## EXERCISE REQUIREMENTS
According to the supplied text on SQL tuning and date functions, on which columns should sort keys (SORTKEY) be defined?

## SUPPLIED TEXT

_ _ _ _ _

Assign distribution keys (DISTKEY) so joined tables are co-located on the same nodes
Define sort keys (SORTKEY) on columns commonly used for filtering
Review query plans with EXPLAIN
Watch for DS_BCAST and DS_DIST in plans (signs of costly cross-node shuffles)
Run ANALYZE and VACUUM on a regular cadence
Use late-binding views for flexibility when schemas evolve

Databricks SQL

Date and time functions:

-- Current moments
CURRENT_DATE(), CURRENT_TIMESTAMP()

-- Shifting dates
DATE_ADD(some_date, 7)
DATEDIFF(end_dt, start_dt)
ADD_MONTHS(some_date, 1)

-- Truncation
DATE_TRUNC('MONTH', event_ts)
TRUNC(date_col, 'MM')

-- Component extraction
YEAR(event_ts), MONTH(event_ts)
DAYOFWEEK(event_ts)

_ _ _ _ _

## RAW DATA
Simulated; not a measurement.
{"formula": "BeSiAsP", "space_group": "I2_12_12_1", "property": "point defect", "of": {"defect": "Nb on Si's site"}, "method": {"name": "HSE06 supercell at one k-point, with the atoms held where r²SCAN left them after a search in PBEsol, and corrected for its size", "program": "VASP 6.6.1, with our DFT code for the band gap and the permittivities, and pydefect 0.10.1 for the correction"}, "notes": ["Charges from +1 to −3 were calculated, in a supercell of 48 atoms whose images lie 9.8 Å apart. There, at one mean-value k-point, away from Γ, VASP relaxed 21 defect structures with PBEsol, and then, with r²SCAN, the best at each charge that the defect held. A relaxation stops, often at its first step in the second functional, once it is predicted to gain under 4 meV more in the first or 8 meV in the second, and that gain is counted. One that runs out of steps may have up to 50 meV left. The size correction (after Kumagai and Oba) uses a static permittivity of 10.1 to 10.5 by axis.", "Where Nb has a partly filled d or f shell, its levels are less sure, since its structures and spins come from semilocal functionals, and a hybrid too can misplace such a shell.", "Each charge's spin was chosen at a k-point that splits degenerate levels, and in PBEsol unless another came close there, so a higher one may be the true one. Only the nearest neighbours are listed, so longer bonds may be left out.", "The remaining notes are on the crystal's structure and ground state.", "The gap in r²SCAN is typically 20 to 30% too narrow, by our tests."], "caution": "Some of these results are doubtful; see the notes after them.", "values": {"host_band_gap_eV": 1.53, "stable_charges": [1, 0, -1], "transition_levels": [{"charges": "+1/0", "above_valence_band_eV": 0.4, "below_conduction_band_eV": 1.12}, {"charges": "0/-1", "above_valence_band_eV": 1.29, "below_conduction_band_eV": 0.24}]}, "structure": {"cell": {"a": 5.221, "b": 5.233, "c": 10.416}, "sites": [["Be", "4c", 0, 0.25, 0.119], ["Si", "4c", 0, 0.25, 0.6213], ["As", "4a", 0.7692, 0, 0.25], ["P", "4b", 0.25, 0.0107, 0]], "relaxed_in": "r²SCAN", "starting_structure": "a calculated one from the Open Quantum Materials Database"}, "ground_state": {"method": "r²SCAN", "program": "our DFT code", "energy_above_hull_meV_per_atom": 8, "magnetic_order": "none"}, "notes_on_the_results": {"notes": ["VASP then ran HSE06 on three of the defect's structures and on the perfect cell, with the atoms held. Those are the states that were stable in r²SCAN or might become so, with any other spin that lay lowest in PBEsol but that neither of the two could hold, and the hybrid hasn't tested any other charge. The valence-band top is the perfect cell's highest level, moved by r²SCAN's step from its k-point to the true top, and the gap of 1.5 eV is HSE06's by our DFT code.", "As the Fermi level rises through the gap, the defect's charge goes from +1 to 0, then −1. (+1/0) lies 0.40 eV above the valence-band top and 1.12 eV below the conduction-band bottom. (0/−1) lies 1.29 eV above the valence-band top and 0.24 eV below the conduction-band bottom.", "Counting from the valence-band top, the study from r²SCAN's energies, in the same gap, has (+1/0) at 0.55 eV; (0/−1) at 1.34 eV.", "At a charge of +1, it has 2 P at 2.41 Å and 2 As at 2.47 Å, where Si had 2 P at 2.27 Å and 2 As at 2.34 Å. At a charge of 0, with one unpaired electron and 83% of the atoms' spin on one Nb, it has 2 P at 2.41 Å and 2 As at 2.48 Å, where Si had 2 P at 2.27 Å and 2 As at 2.34 Å. At a charge of −1, with two unpaired electrons and 85% of the atoms' spin on one Nb, it has 2 P at 2.43 Å and 2 As at 2.50 Å, where Si had 2 P at 2.27 Å and 2 As at 2.34 Å.", "Another form of this crystal is 5 meV per atom lower, so this one may be unstable to a distortion that this supercell can't hold."], "on_the_method": {"known_error": "Twenty donors' levels were 0.13 eV from measured ones on average, but the eight deeper than 0.1 eV were 0.3 off and the worst 1.2."}}, "run_times": {"this_property": ["Our DFT code, r²SCAN single point (8 atoms, 72 k-points): 6 s on 4 vCPUs (AMD EPYC).", "Our DFT code, HSE06 single point with band energies, 2 runs (8 atoms, 5×5×5 k-mesh): 47 s (bands at 2 k-points) and 49 s (bands at 1 k-point) on 16 vCPUs (AMD EPYC).", "Our DFT code, r²SCAN single point with band energies (8 atoms, 128 k-points, bands at 4 k-points): 9 s on 4 vCPUs (AMD EPYC).", "Our DFT code, r²SCAN DFPT Γ-point phonons, permittivity and Born charges with their ground state (8 atoms, 144 k-points, 9×9×9 k-mesh for the density and further k-points of its own for the field's response): 36 s on 16 vCPUs (AMD EPYC).", "pydefect, finite-size charge corrections, 26 runs: 2 to 3 s each on 4 vCPUs (AMD EPYC), summing to 54 s.", "Its runs, timed or not, include those on the perfect crystal, and the semilocal search for the defect's structures."]}}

_ _ _ _ _

## FINAL ANSWER
Columns commonly used for filtering.